Internal Knowledge Without External Expression: Probing the Generalization Boundary of a Classical Chinese Language Model

arXiv cs.CL / 4/17/2026

💬 OpinionSignals & Early TrendsIdeas & Deep AnalysisModels & Research

Key Points

  • The paper trains a 318M-parameter Transformer from scratch on 1.56B tokens of Classical Chinese only (no English characters or Arabic numerals) and evaluates it with systematic out-of-distribution tests about known vs. unknown historical events.
  • Results show a strong split between internal and external uncertainty: the model’s perplexity increases markedly for fabricated and semi-fabricated events, suggesting it encodes factual information, but it fails to reliably express that uncertainty in its generated text.
  • Across multiple languages/writing systems and eight model sizes (110M–1.56B), the ability to *express* epistemic uncertainty is driven by training-data rhetorical conventions rather than genuine metacognition.
  • The authors introduce a “humility paradox” for Classical Chinese models (more hedging on known topics) and contrast it with Japanese models that almost never hedge, arguing that metacognitive “I don’t know” behavior needs explicit training signals such as RLHF.
  • The study concludes that language-model generalization can contain meaningful internal uncertainty while remaining outwardly uncalibrated, highlighting limits of classical language modeling for reliable uncertainty communication.

Abstract

We train a 318M-parameter Transformer language model from scratch on a curated corpus of 1.56 billion tokens of pure Classical Chinese, with zero English characters or Arabic numerals.

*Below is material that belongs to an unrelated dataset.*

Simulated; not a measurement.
{"material": "amorphous SiO₂/largely crystalline HfO₂ with an oxide layer of 50% Nb and 50% Tm", "family": "dipole layers between amorphous silica and largely crystalline hafnia", "design": {"dopant": "Tm", "codopant": "Nb", "share": 50}, "added_cations_1e14_per_cm2": {"Nb": 3.63, "Tm": 3.63}, "method": "Learned potentials made this structure. NEP89 quenched the two films, and PET-MAD relaxed them, and then, with every mass set to 25 u, melted the middle of the stack at 5000 K, held it at 3200 K for 4.5 ps, cooled it to 1400 K in 9 ps and then to 100 K, and relaxed it. r²SCAN in our DFT code at 500 eV (PAW, Γ point, dipole correction) then relaxed it for up to 12 steps, towards 0.12 eV/Å. Atoms tagged 0 stayed where the potentials put them, and those tagged 2 moved as one body. The undoped stacks' and crystalline oxides' values were calculated beforehand in our DFT code, with the same PAW files. A threshold shift is the vacuum step of a blank, which is the same stack with a layer of HfO₂, less this stack's. The learned potential is poor for open 4f shells, so it melted Lu in place of Tm, and only the DFT relaxation tells the two apart. There Tm is trivalent, with its 4f electrons held in the core, so their levels are left out of the gap.", "check_against_measurements": "This method missed its check: for six elements, differences between mean shifts were 0.32 V off, where 0.25 was allowed and predicting no change gives 0.44. That supports a large change's direction, and not its size. The other quantities are unchecked. No measured shift was compared for Nb. No measured shift was compared for Tm.", "limits": "There is no silicon channel, gate metal or fixed charge, and the layer was put at the interface by hand. The potentials have no explicit long-range electrostatics. PET-MAD's energies favour large dipoles more than r²SCAN's do, so it probably exaggerates differences between layers. The slab's free faces can set its gap. The melt's height is fixed by an assumed volume for each oxide, which the added thickness mostly repeats.", "note": "This is one small glass. Its step scatters from glass to glass by 0.6 to 1.2 V, depending on the layer, so only the mean of many is a prediction. A state's shares are as our DFT code divides it among the atoms, and another division would give other shares.", "caution": "Some of these results are doubtful; see the notes after them.", "zero_of_the_shifts": "The blank only adds HfO₂ to HfO₂, which should shift nothing, yet its vacuum step lies 0.26 ± 0.05 V from that of the stack with no layer, for an unknown cause. So the zero of these shifts is unsure by about that much, and those from the blank were mostly more negative than the measured ones. This layer's mean shift is negative from the blank and positive from the stack with no layer, so the calculation doesn't show which way it moves a threshold.", "threshold_shift_of_all_cells_V": {"mean": -0.153, "standard_error": 0.073, "cells": 128, "mean_from_the_stack_with_no_layer": 0.112}, "r2SCAN": {"vacuum_step_hafnia_less_silica_eV": -1.297, "slab_gap_eV": 3.483, "highest_filled_state_shares": {"O": 0.95, "Si": 0.0, "Hf": 0.04, "Tm": 0.0, "Nb": 0.0}, "lowest_empty_state_shares": {"O": 0.29, "Si": 0.0, "Hf": 0.05, "Tm": 0.01, "Nb": 0.66}, "threshold_shift_V": -0.706, "largest_force_left_eV_per_angstrom": 0.084, "dopants": {"Nb": {"effective_coordination_number": 5.47, "oxygen_bond_angstrom": 1.968, "share_of_its_oxygens_on_Si": 0.32, "share_of_its_oxygens_on_Hf": 0.55}, "Tm": {"effective_coordination_number": 5.27, "oxygen_bond_angstrom": 2.193, "share_of_its_oxygens_on_Si": 0.26, "share_of_its_oxygens_on_Hf": 0.68}}, "Si_O_Si_bridges": 40, "oxygens_on_one_Si": 16, "O_O_bonds": 0}, "structure_from_the_learned_potentials": {"cell_angstrom": [10.5, 10.5, 30.0], "elements": "O O Si O Si Si Si O O O O Si O O O O O O O Si O Si O Si O Si Si O O Si O Si O O O O O Si O O Si O Si Si O O Si O O O O Si Si O O O Si O Si O O O O O O O O Si O Si Si O Hf O O Hf O Hf O O Hf O Hf O O O O O Hf Hf O O Hf O O O O Hf O O Hf O O O O O O O Hf Hf O O O O Hf O Hf O Hf Hf O O Hf Hf Hf O O Hf O O Hf O Hf O O O O Hf O Hf O O O O O Tm Tm Nb O O O O O Nb Tm O O O O O O O Nb O O Tm O Nb", "tags": "011100011011011010010101011011011011110001000101111110110001100010011101221111111222212112211211212112111122122121222221122211212222211122112121111111111111111111111111", "positions_angstrom": [[1.367, 3.552, 9.166], [1.354, 5.625, 11.096], [6.934, 4.799, 9.679], [5.198, 7.318, 13.08], [2.68, 0.043, 7.371], [1.785, 3.06, 7.67], [7.221, 2.867, 6.055], [7.687, 3.562, 10.445], [8.949, 9.824, 11.13], [1.906, 1.447, 7.603], [6.455, 9.052, 11.56], [4.995, 8.603, 12.126], [5.672, 4.278, 8.758], [0.626, 9.174, 14.42], [6.268, 8.118, 16.252], [3.459, 10.0, 8.717], [4.426, 4.849, 12.887], [0.466, 3.497, 6.745], [2.461, 7.602, 8.696], [0.926, 1.673, 12.465], [6.526, 1.433, 5.654], [0.882, 7.668, 18.163], [8.234, 2.994, 7.407], [7.421, 10.026, 10.699], [9.153, 5.465, 6.677], [4.771, 6.011, 13.953], [8.728, 0.493, 16.162], [6.089, 9.77, 6.888], [7.028, 1.041, 10.96], [6.908, 2.542, 11.459], [8.081, 5.749, 8.995], [10.479, 9.381, 10.991], [1.522, 2.9, 11.582], [5.876, 3.805, 6.268], [0.854, 0.075, 11.759], [0.053, 7.883, 11.611], [5.982, 5.481, 10.844], [1.883, 4.147, 10.601], [10.291, 7.312, 7.99], [7.688, 7.738, 7.465], [4.943, 3.433, 7.578], [9.165, 9.444, 16.093], [8.811, 6.591, 7.798], [9.366, 3.856, 6.525], [3.839, 0.305, 6.223], [3.995, 8.469, 10.844], [5.399, 0.698, 6.62], [3.475, 4.406, 10.464], [0.661, 6.018, 13.495], [8.69, 4.884, 13.507], [2.307, 7.07, 18.703], [1.186, 6.854, 12.207], [9.87, 5.636, 14.357], [5.242, 8.067, 8.678], [5.349, 2.942, 11.409], [1.345, 4.872, 17.42], [3.756, 8.474, 9.249], [8.5, 3.417, 5.135], [6.584, 8.789, 8.055], [6.153, 5.679, 14.822], [10.008, 2.206, 13.013], [1.533, 9.385, 7.074], [3.312, 3.668, 7.368], [7.314, 9.8, 9.104], [2.026, 1.22, 13.54], [0.505, 9.265, 9.467], [5.182, 1.82, 7.81], [10.234, 8.383, 15.469], [9.94, 4.095, 19.216], [4.796, 4.462, 11.38], [1.046, 8.33, 8.253], [2.328, 7.886, 12.702], [8.413, 9.675, 23.33], [4.915, 0.61, 24.858], [10.255, 6.671, 18.914], [2.35, 9.764, 13.649], [0.401, 8.992, 18.987], [1.315, 5.195, 19.416], [8.449, 9.374, 21.122], [4.952, 9.421, 21.211], [8.214, 0.282, 19.6], [10.16, 5.543, 23.049], [1.408, 4.424, 23.334], [3.163, 0.287, 23.046], [3.161, 5.534, 23.04], [6.535, 1.528, 19.102], [10.163, 0.292, 23.038], [4.971, 5.618, 17.31], [10.321, 2.579, 20.689], [6.662, 7.01, 24.431], [1.41, 0.609, 24.859], [8.493, 6.904, 20.817], [4.915, 0.159, 19.56], [1.408, 3.051, 24.809], [0.764, 7.824, 16.597], [2.168, 2.64, 16.173], [4.907, 3.052, 24.813], [8.342, 5.446, 19.352], [3.16, 3.008, 22.852], [1.623, 0.316, 17.484], [6.647, 2.918, 20.754], [8.409, 5.863, 24.865], [8.332, 1.765, 20.915], [8.142, 5.679, 17.24], [6.75, 4.042, 19.025], [1.383, 9.379, 21.229], [10.161, 8.266, 22.852], [6.661, 8.264, 22.848], [6.631, 8.016, 20.69], [10.162, 7.013, 24.437], [4.912, 5.861, 24.854], [1.737, 1.464, 21.076], [10.163, 3.016, 22.851], [8.22, 4.293, 21.173], [3.162, 7.008, 24.427], [3.162, 8.26, 22.844], [10.163, 1.759, 24.432], [6.663, 0.291, 23.041], [6.662, 1.757, 24.436], [3.229, 2.835, 20.7], [10.177, 0.58, 19.974], [8.413, 0.609, 24.858], [1.412, 9.674, 23.33], [3.162, 1.757, 24.437], [10.218, 8.005, 20.802], [4.947, 4.139, 21.2], [8.411, 8.304, 24.804], [3.013, 8.045, 20.745], [4.911, 8.302, 24.802], [8.414, 3.051, 24.806], [4.911, 4.42, 23.334], [6.662, 5.539, 23.042], [8.412, 4.426, 23.336], [5.062, 0.379, 17.256], [1.359, 6.762, 20.984], [1.375, 4.026, 21.152], [1.414, 8.303, 24.803], [4.913, 9.674, 23.33], [4.893, 1.629, 20.965], [6.43, 2.115, 17.092], [1.414, 5.862, 24.86], [7.582, 3.182, 15.818], [6.657, 3.012, 22.855], [4.73, 6.995, 20.733], [7.145, 0.609, 15.658], [5.457, 9.785, 15.363], [5.023, 5.398, 19.416], [6.544, 6.318, 16.557], [8.601, 1.004, 17.707], [3.173, 4.325, 19.255], [3.145, 9.56, 19.38], [3.553, 6.035, 14.979], [9.674, 1.628, 15.505], [1.518, 0.336, 19.455], [3.226, 4.619, 16.48], [3.329, 10.334, 15.446], [3.37, 1.5, 18.924], [4.64, 2.826, 16.696], [4.458, 9.699, 13.225], [7.374, 2.595, 13.019], [9.383, 7.068, 14.993], [6.703, 6.743, 19.08], [8.722, 3.089, 14.242], [10.158, 4.318, 15.295], [6.637, 9.475, 19.276], [0.198, 3.108, 17.056], [0.973, 2.294, 18.93], [3.154, 1.198, 16.832]]}, "structure_after_r2SCAN": {"cell_angstrom": [10.5, 10.5, 30.0], "elements": "O O Si O Si Si Si O O O O Si O O O O O O O Si O Si O Si O Si Si O O Si O Si O O O O O Si O O Si O Si Si O O Si O O O O Si Si O O O Si O Si O O O O O O O O Si O Si Si O Hf O O Hf O Hf O O Hf O Hf O O O O O Hf Hf O O Hf O O O O Hf O O Hf O O O O O O O Hf Hf O O O O Hf O Hf O Hf Hf O O Hf Hf Hf O O Hf O O Hf O Hf O O O O Hf O Hf O O O O O Tm Tm Nb O O O O O Nb Tm O O O O O O O Nb O O Tm O Nb", "tags": "011100011011011010010101011011011011110001000101111110110001100010011101221111111222212112211211212112111122122121222221122211212222211122112121111111111111111111111111", "positions_angstrom": [[1.367, 3.552, 9.166], [1.347, 5.58, 11.105], [6.938, 4.791, 9.678], [5.168, 7.286, 13.076], [2.68, 0.043, 7.371], [1.785, 3.06, 7.67], [7.221, 2.867, 6.055], [7.688, 3.541, 10.426], [8.923, 9.731, 11.144], [1.906, 1.447, 7.603], [6.412, 9.031, 11.551], [4.957, 8.575, 12.125], [5.672, 4.278, 8.758], [0.557, 9.106, 14.38], [6.217, 8.047, 16.291], [3.459, 10.0, 8.717], [4.434, 4.791, 12.879], [0.466, 3.497, 6.745], [2.461, 7.602, 8.696], [0.898, 1.639, 12.454], [6.526, 1.433, 5.654], [0.776, 7.6, 18.137], [8.234, 2.994, 7.407], [7.407, 9.988, 10.703], [9.153, 5.465, 6.677], [4.751, 5.965, 13.939], [8.633, 0.415, 16.119], [6.089, 9.77, 6.888], [7.052, 1.011, 10.964], [6.899, 2.515, 11.427], [8.081, 5.749, 8.995], [10.464, 9.336, 10.988], [1.515, 2.85, 11.565], [5.876, 3.805, 6.268], [0.823, 0.035, 11.762], [0.067, 7.837, 11.59], [5.982, 5.454, 10.848], [1.879, 4.114, 10.609], [10.291, 7.312, 7.99], [7.688, 7.738, 7.465], [4.943, 3.433, 7.578], [9.088, 9.374, 16.051], [8.811, 6.591, 7.798], [9.366, 3.856, 6.525], [3.839, 0.305, 6.223], [3.957, 8.451, 10.844], [5.399, 0.698, 6.62], [3.466, 4.381, 10.465], [0.616, 5.963, 13.488], [8.635, 4.83, 13.453], [2.203, 7.006, 18.682], [1.175, 6.8, 12.213], [9.799, 5.58, 14.312], [5.242, 8.067, 8.678], [5.34, 2.903, 11.352], [1.23, 4.794, 17.394], [3.756, 8.474, 9.249], [8.5, 3.417, 5.135], [6.584, 8.789, 8.055], [6.127, 5.641, 14.807], [9.971, 2.169, 12.98], [1.533, 9.385, 7.074], [3.312, 3.668, 7.368], [7.314, 9.8, 9.104], [1.99, 1.188, 13.536], [0.505, 9.265, 9.467], [5.182, 1.82, 7.81], [10.159, 8.318, 15.429], [9.831, 4.021, 19.205], [4.794, 4.426, 11.364], [1.046, 8.33, 8.253], [2.321, 7.819, 12.722], [8.304, 9.615, 23.304], [4.806, 0.55, 24.831], [10.151, 6.608, 18.887], [2.279, 9.719, 13.628], [0.301, 8.927, 18.959], [1.205, 5.117, 19.381], [8.344, 9.325, 21.086], [4.861, 9.38, 21.184], [8.112, 0.232, 19.562], [10.051, 5.483, 23.022], [1.299, 4.364, 23.308], [3.054, 0.227, 23.019], [3.052, 5.474, 23.013], [6.427, 1.476, 19.057], [10.054, 0.232, 23.011], [4.899, 5.509, 17.27], [10.22, 2.509, 20.678], [6.554, 6.95, 24.404], [1.302, 0.549, 24.832], [8.385, 6.852, 20.801], [4.813, 0.1, 19.533], [1.299, 2.991, 24.782], [0.671, 7.754, 16.569], [2.049, 2.554, 16.175], [4.799, 2.992, 24.786], [8.238, 5.386, 19.345], [3.051, 2.948, 22.826], [1.498, 0.244, 17.462], [6.536, 2.862, 20.726], [8.301, 5.802, 24.838], [8.221, 1.709, 20.879], [8.072, 5.594, 17.232], [6.639, 4.0, 19.018], [1.27, 9.331, 21.197], [10.052, 8.205, 22.825], [6.553, 8.204, 22.821], [6.527, 7.973, 20.66], [10.053, 6.953, 24.41], [4.803, 5.801, 24.827], [1.637, 1.396, 21.071], [10.054, 2.956, 22.824], [8.107, 4.237, 21.154], [3.054, 6.947, 24.401], [3.053, 8.2, 22.817], [10.054, 1.699, 24.406], [6.555, 0.231, 23.014], [6.554, 1.697, 24.409], [3.111, 2.769, 20.674], [10.069, 0.522, 19.936], [8.304, 0.549, 24.832], [1.303, 9.614, 23.303], [3.053, 1.697, 24.41], [10.103, 7.947, 20.777], [4.834, 4.085, 21.174], [8.302, 8.244, 24.777], [2.89, 7.978, 20.725], [4.802, 8.242, 24.775], [8.305, 2.991, 24.78], [4.802, 4.359, 23.307], [6.554, 5.478, 23.016], [8.303, 4.366, 23.309], [4.949, 0.299, 17.228], [1.243, 6.708, 20.966], [1.271, 3.967, 21.13], [1.305, 8.243, 24.776], [4.804, 9.613, 23.303], [4.786, 1.574, 20.929], [6.324, 2.034, 17.044], [1.305, 5.802, 24.833], [7.51, 3.089, 15.792], [6.548, 2.952, 22.828], [4.618, 6.961, 20.711], [7.049, 0.506, 15.628], [5.352, 9.671, 15.36], [4.909, 5.347, 19.394], [6.478, 6.244, 16.565], [8.521, 0.936, 17.664], [3.063, 4.253, 19.212], [3.044, 9.497, 19.364], [3.522, 5.985, 14.95], [9.583, 1.541, 15.451], [1.417, 0.263, 19.437], [3.131, 4.534, 16.444], [3.207, 10.226, 15.438], [3.252, 1.427, 18.89], [4.535, 2.724, 16.64], [4.403, 9.668, 13.214], [7.325, 2.569, 12.995], [9.303, 7.009, 14.944], [6.603, 6.691, 19.056], [8.675, 3.033, 14.219], [10.075, 4.261, 15.261], [6.536, 9.423, 19.244], [0.072, 3.023, 17.054], [0.884, 2.242, 18.93], [3.041, 1.114, 16.817]]}, "notes_on_the_results": {"known_limit": "Where our DFT code holds a lanthanide's 4f shell in the core, it uses pslibrary's PAW files with an added f projector. That projector was set by agreement with VASP, so a repeat in VASP isn't wholly independent. "}, "run_times": ["melt and quench of 2 cells with the learned potential PET-MAD, 64 runs (168 atoms): 2,195 to 6,364 s each on 4 vCPUs (AMD EPYC, Intel Xeon).", "r²SCAN relaxation in our DFT code, 128 runs (168 atoms): 156 to 834 s each on 16 vCPUs (AMD EPYC, Intel Xeon).", "HSE06 single point in our DFT code, 4 runs (168 atoms): 662 to 961 s each on 16 vCPUs (AMD EPYC)."]}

Through systematic out-of-distribution (OOD) testing, we investigate whether the model can distinguish known from unknown inputs, and crucially, whether it can express this distinction in its generated text. We find a clear dissociation between internal and external uncertainty. Internally, the model exhibits a perplexity jump ratio of 2.39x between real and fabricated historical events (p = 8.9e-11, n = 92 per group), with semi-fabricated events (real figures + fictional events) showing the highest perplexity (4.24x, p = 1.1e-16), demonstrating genuine factual encoding beyond syntactic pattern matching. Externally, however, the model never learns to express uncertainty: classical Chinese epistemic markers appear at lower rates for OOD questions (3.5%) than for in-distribution questions (8.3%, p = 0.023), reflecting rhetorical conventions rather than genuine metacognition. We replicate both findings across three languages (Classical Chinese, English, Japanese), three writing systems, and eight models from 110M to 1.56B parameters. We further show that uncertainty expression frequency is determined entirely by training data conventions, with Classical Chinese models showing a "humility paradox" (more hedging for known topics), while Japanese models almost never hedge. We argue that metacognitive expression -- the ability to say "I don't know" -- does not emerge from language modeling alone and requires explicit training signals such as RLHF.